ID_FS_LABEL contains plain ascii, with hex-escaped and any valid utf8 characters but all whitespaces are replaced with '_' , while in ID_FS_LABEL_ENC all potentially unsafe characters are replaced by the corresponding hex value prefixed by '\x'.

I cannot just unhex the ID_FS_LABEL_ENC since the amount of bytes to read is unknown.

Is there a way to find out the encoding of ID_FS_LABEL_ENC? Or a way to get the correct label of a USB device?

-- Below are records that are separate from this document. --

the reaction cyclo[C(CC)CHCHCHCHCH]* + O* → cyclo[C(CC)CCHCHCHCH]* + OH* on Ru(10-15) by harmonic transition-state theory on RPBE//rev-vdW-DF2 -> log10 of the forward rate constant in site⁻¹ s⁻¹ at 200 °C and unit coverages -3.1, log10 of the forward rate constant in site⁻¹ s⁻¹ at 300 °C and unit coverages -0.3, log10 of the forward rate constant in site⁻¹ s⁻¹ at 400 °C and unit coverages 1.7, 300 °C reverse rate constant per site at unit coverages, log10(k/s⁻¹) 3.5
reaction Ir(Me-amd)(CO)* → Ir(CO)* + Me-amd* on Al/Ir-terminated IrAl(110), Me-amd: N,N'-dimethylacetamidinate by harmonic transition-state theory on r²SCAN+rVV10//rev-vdW-DF2 (remark: the same calculation in rev-vdW-DF2 missed its lab check on barriers) -> log10(kf/s⁻¹) at 200 °C 7.2, log10(kf/s⁻¹) at 300 °C 8.2, log10(kf/s⁻¹) at 400 °C 8.9, 300 °C reverse rate constant per site at unit coverages, log10(k/s⁻¹) 12.1
reaction Ir(MeCp)(chd)* → Ir(cyclo[CH2CHCHCHCHCH])(MeCp)* + H* on Ir(111) precovered with 5.6 NH per nm², 1.61 nm² cell, chd: 1,3-cyclohexadiene by harmonic transition-state theory on optB88-vdW//rev-vdW-DF2 (remark: the same calculation in rev-vdW-DF2 missed its lab check on clean surfaces' barriers; the layer has a lower arrangement that the search missed; the search may have missed a lower arrangement of the layer; may be too fast, as any rise to the separated fragments isn't counted) -> log10(kf/s⁻¹) at 200 °C -0.7, log10(kf/s⁻¹) at 300 °C 1.6, log10(kf/s⁻¹) at 400 °C 3.3, log10(reaction probability per collision from the gas) at 300 °C, site blocking by the layer ignored -6.2
MoO(NH2)Cl4(ad) → MoO(NH2)Cl3(ad) + Cl(ad) on β-Mo2N(001) (Mo/N-terminated) by harmonic transition-state theory on r²SCAN+rVV10//rev-vdW-DF2 (remark: the same calculation in rev-vdW-DF2 missed its lab check on barriers; may include the slab's own magnetism) -> log10(kf/s⁻¹) at 200 °C 9.9, log10(kf/s⁻¹) at 300 °C 10.4, log10(kf/s⁻¹) at 400 °C 10.7
surface reaction SiCl2I* → SiClI* + Cl* on the Si-terminated IrSi(011) surface (axes b < a < c) by harmonic transition-state theory on RPBE//rev-vdW-DF2 -> log10(kf/s⁻¹) at 200 °C 11.3, log10(kf/s⁻¹) at 300 °C 11.5, log10(kf/s⁻¹) at 400 °C 11.7, 300 °C reverse rate constant per site at unit coverages, log10(k/s⁻¹) 4.1
dissociation of adsorbed cyclo[CH2CH2CHCHCH] into adsorbed cyclopentadiene and H on the Si-terminated (110) surface of Mo3Si by harmonic transition-state theory on r²SCAN+rVV10//rev-vdW-DF2 (remark: the same calculation in rev-vdW-DF2 missed its lab check on barriers) -> log10(kf/s⁻¹) at 200 °C 5.3, log10(kf/s⁻¹) at 300 °C 6.5, log10(kf/s⁻¹) at 400 °C 7.3, 300 °C reverse rate constant per site at unit coverages, log10(k/s⁻¹) 8.7
on Mo(111), the step SiH2OC(CH3)(CHC(CH3)(O))(a) → acac(a) + SiH2(a), acac: acetylacetonate by harmonic transition-state theory on rev-vdW-DF2 (remark: this method missed its lab check on barriers; the barrier may be too low, as DFT didn't follow the whole path) -> log10(kf/s⁻¹) at 200 °C 8.3, log10(kf/s⁻¹) at 300 °C 9.2, log10(kf/s⁻¹) at 400 °C 9.7, 300 °C reverse rate constant per site at unit coverages, log10(k/s⁻¹) 4.5
surface reaction CH2CC* + O* ⟶ CHCC* + OH* on the Co(0001) slab by harmonic transition-state theory on optB88-vdW//rev-vdW-DF2 (remark: the same calculation in rev-vdW-DF2 missed its lab check on barriers) -> log10 of the forward rate constant in site⁻¹ s⁻¹ at 200 °C and unit coverages -0.1, log10 of the forward rate constant in site⁻¹ s⁻¹ at 300 °C and unit coverages 2.1, log10 of the forward rate constant in site⁻¹ s⁻¹ at 400 °C and unit coverages 3.7, 300 °C reverse rate constant per site at unit coverages, log10(k/s⁻¹) 6.1
splitting of CH3CH(CH3)NC(CH3)NC(CH3)2O* into co-products CH3CH(CH3)NC(CH3)N* and CH3C(CH3)O* on the (111) face of copper by harmonic transition-state theory on r²SCAN+rVV10//rev-vdW-DF2 (remark: the same calculation in rev-vdW-DF2 missed its lab check on barriers) -> log10(kf/s⁻¹) at 200 °C 5.2, log10(kf/s⁻¹) at 300 °C 6.6, log10(kf/s⁻¹) at 400 °C 7.7, 300 °C reverse rate constant per site at unit coverages, log10(k/s⁻¹) 6.4
MoSi2(112) surface reaction MoOBr* → MoBr* + O* (tetragonal structure, Si-terminated slab, 12.1 at./nm² of preadsorbed O), 1.24 nm² cell by harmonic transition-state theory on optB88-vdW//rev-vdW-DF2 (remark: the same calculation in rev-vdW-DF2 missed its lab check on clean surfaces' barriers; the surface itself rearranges; the layer rearranges into a higher form than its reference, and a lower one may exist; the layer has a lower arrangement that the search missed; the barrier may be too high, as the path starts above the reactants' lowest state; may include a further rebuilding of the surface; may be too fast, as any rise to the separated fragments isn't counted) -> log10(kf/s⁻¹) at 200 °C -13.6, log10(kf/s⁻¹) at 300 °C -9.0, log10(kf/s⁻¹) at 400 °C -5.8
the reaction SiBr2I2* → SiBr2I* + I* on Si-terminated C54-TiSi2(111) by harmonic transition-state theory on RPBE//rev-vdW-DF2 (remark: the reactant is unbound in this method, so this means little) -> log10(kf/s⁻¹) at 200 °C 9.9, log10(kf/s⁻¹) at 300 °C 10.5, log10(kf/s⁻¹) at 400 °C 10.9
reaction Al(C2H5)(acac)* → Al(acac)* + C2H5* on Al/Sc-terminated Al3Sc(111), acac: acetylacetonate by harmonic transition-state theory on rev-vdW-DF2 (remark: this method missed its lab check on barriers) -> log10(kf/s⁻¹) at 200 °C 2.8, log10(kf/s⁻¹) at 300 °C 4.7, log10(kf/s⁻¹) at 400 °C 5.9, 300 °C reverse rate constant per site at unit coverages, log10(k/s⁻¹) 7.5
conversion of cyclo[CH(SiCl2)CHCHCHCH]* to cyclo[CH(SiCl)CHCHCHCH]* + Cl* over PtSi(011) (Si-terminated, axes chosen so that b < a < c) by harmonic transition-state theory on rev-vdW-DF2 (remark: this method missed its lab check on barriers) -> log10(kf/s⁻¹) at 200 °C 8.1, log10(kf/s⁻¹) at 300 °C 9.0, log10(kf/s⁻¹) at 400 °C 9.6, 300 °C reverse rate constant per site at unit coverages, log10(k/s⁻¹) 6.7
the reaction Al(C2H5)Br* → Al(C2H5)* + Br* on Al-terminated Al3Ta(110) by harmonic transition-state theory on rev-vdW-DF2 (remark: this method missed its lab check on barriers; the saddle has no imaginary mode on a rigid slab) -> log10(kf/s⁻¹) at 200 °C 8.5, log10(kf/s⁻¹) at 300 °C 9.2, log10(kf/s⁻¹) at 400 °C 9.8, 300 °C reverse rate constant per site at unit coverages, log10(k/s⁻¹) 12.4
dissociation of adsorbed SiF4 into SiF3* and F* on Si-terminated CoSi2(111) by harmonic transition-state theory on r²SCAN+rVV10//rev-vdW-DF2 (remark: the same calculation in rev-vdW-DF2 missed its lab check on barriers) -> log10(kf/s⁻¹) at 200 °C 0.6, log10(kf/s⁻¹) at 300 °C 2.6, log10(kf/s⁻¹) at 400 °C 4.0, 300 °C reverse rate constant per site at unit coverages, log10(k/s⁻¹) -1.8, log10 of the reaction probability per gas-surface collision at 300 °C -10.3
dissociation of adsorbed HN(CH3)2 into N(CH3)2* and H* on Si-terminated TaSi2(10-12) by harmonic transition-state theory on RPBE//rev-vdW-DF2 -> log10(kf/s⁻¹) at 200 °C 2.5, log10(kf/s⁻¹) at 300 °C 4.3, log10(kf/s⁻¹) at 400 °C 5.6, 300 °C reverse rate constant per site at unit coverages, log10(k/s⁻¹) 3.6, log10 of the reaction probability per gas-surface collision at 300 °C -8.9
reaction CH2C* → CH2* + C* on Si-terminated ZrSi2(021) (axes c < a < b) by harmonic transition-state theory on RPBE//rev-vdW-DF2 -> log10(kf/s⁻¹) at 200 °C -1.6, log10(kf/s⁻¹) at 300 °C 0.9, log10(kf/s⁻¹) at 400 °C 2.7, 300 °C reverse rate constant per site at unit coverages, log10(k/s⁻¹) -2.7
the reaction CH2CHCCHCHCHC* → CHCHCCHCHCHC* + H* on Rh(111) by harmonic transition-state theory on optB88-vdW//rev-vdW-DF2 (remark: the same calculation in rev-vdW-DF2 missed its lab check on barriers) -> log10(kf/s⁻¹) at 200 °C 8.5, log10(kf/s⁻¹) at 300 °C 9.3, log10(kf/s⁻¹) at 400 °C 9.8, 300 °C reverse rate constant per site at unit coverages, log10(k/s⁻¹) 8.0
reaction cyclo[CCHCHCHCH]* → CHCHCHCCH* on Si-terminated MnP-type RhSi(011) (axes b < a < c) by harmonic transition-state theory on RPBE//rev-vdW-DF2 -> log10(kf/s⁻¹) at 200 °C -0.8, log10(kf/s⁻¹) at 300 °C 1.6, log10(kf/s⁻¹) at 400 °C 3.3, base-10 logarithm of the reverse reaction rate constant in s⁻¹ at 300 °C 8.8
dissociation of adsorbed WOI2 into adsorbed WI2 and O on W(110) by harmonic transition-state theory on optB88-vdW//rev-vdW-DF2 (remark: the same calculation in rev-vdW-DF2 missed its lab check on barriers; further bonds break past the saddle) -> log10(kf/s⁻¹) at 200 °C 4.3, log10(kf/s⁻¹) at 300 °C 5.6, log10(kf/s⁻¹) at 400 °C 6.6
the reaction AlH2(CH3CH(CH3)O)* → AlH2* + CH3CH(CH3)O* on Al-terminated Al3Ti(110) by harmonic transition-state theory on rev-vdW-DF2 (remark: this method missed its lab check on barriers) -> log10(kf/s⁻¹) at 200 °C 8.1, log10(kf/s⁻¹) at 300 °C 8.9, log10(kf/s⁻¹) at 400 °C 9.4, 300 °C reverse rate constant per site at unit coverages, log10(k/s⁻¹) 12.0, log10 of the reaction probability per gas-surface collision at 300 °C 0.0
dissociation of adsorbed CH3 into CH2* and H* on Si-terminated NiSi2(111) by harmonic transition-state theory on rev-vdW-DF2 (remark: this method missed its lab check on barriers) -> log10(kf/s⁻¹) at 200 °C -6.0, log10(kf/s⁻¹) at 300 °C -2.8, log10(kf/s⁻¹) at 400 °C -0.5, 300 °C reverse rate constant per site at unit coverages, log10(k/s⁻¹) 5.9
the reaction HN(CH3)2* → N(CH3)2* + H* on Si-terminated Mo5Si3(110) by harmonic transition-state theory on RPBE//rev-vdW-DF2 -> log10(kf/s⁻¹) at 200 °C 7.3, log10(kf/s⁻¹) at 300 °C 8.4, log10(kf/s⁻¹) at 400 °C 9.2, 300 °C reverse rate constant per site at unit coverages, log10(k/s⁻¹) 2.5, log10 of the reaction probability per gas-surface collision at 300 °C -7.8
the reaction Al(CH2CHCH2)Cl2* → AlCl2* + CH2CHCH2* on Al/Ni-terminated NiAl(110) by harmonic transition-state theory on RPBE//rev-vdW-DF2 -> log10(kf/s⁻¹) at 200 °C 7.9, log10(kf/s⁻¹) at 300 °C 8.7, log10(kf/s⁻¹) at 400 °C 9.2, 300 °C reverse rate constant per site at unit coverages, log10(k/s⁻¹) 9.7, log10 of the reaction probability per gas-surface collision at 300 °C -4.9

  • I cannot just unhex the ID_FS_LABEL_ENC since the amount of bytes to read is unknown, uh? Read the string til the end of it... – Jean-Baptiste Yunès Apr 19 '19 at 12:20
  • @Jean-BaptisteYunès I meant since the encoding is unknown, the number of bytes per 1 character is unknown – Kaminskiy Gleb Apr 19 '19 at 12:25
  • I can read the string, but how convert it to the utf8 format? – Kaminskiy Gleb Apr 19 '19 at 12:27
  • 1
    But the encoding is not unknown, it's cp866 as you told in your Q ;-) You can just unhex and pass it to `iconv -f cp866 -t utf-8` (or the iconv(3) API). It's absolutely not clear what you're after -- are you searching for a c++ API that determines the encoding of a string by heuristics? I don't think there's any [reliable](https://en.wikipedia.org/wiki/Bush_hid_the_facts) algorithm. –  Apr 19 '19 at 13:22
  • 1
    @mosvy in this case, it is cp866, but I assume that the label of USB device can be in any other encoding. I want to know can I patch the kernel / get extra info to determine encoding of label / etc., - something to get the correct USB label on linux. – Kaminskiy Gleb Apr 19 '19 at 13:58
  • 2
    The label of a FAT filesystem is just bytes. There's no info about its encoding stored anywhere. If it's not plain ascii, you can only guess what encoding it may be in. You cannot determine anything. –  Apr 19 '19 at 16:00
  • @KaminskiyGleb FAT doesn't refer to encoding (to my knowledge), labels are just bytes that must be interpreted in ASCII (that was the common standard at that time). You can store any bytes in it but the way they must interpreted cannot be specified. This is why may format tools forbid the use of exotic labels. So : don't use anything else than ASCII to be portable. – Jean-Baptiste Yunès Apr 20 '19 at 07:50

0 Answers0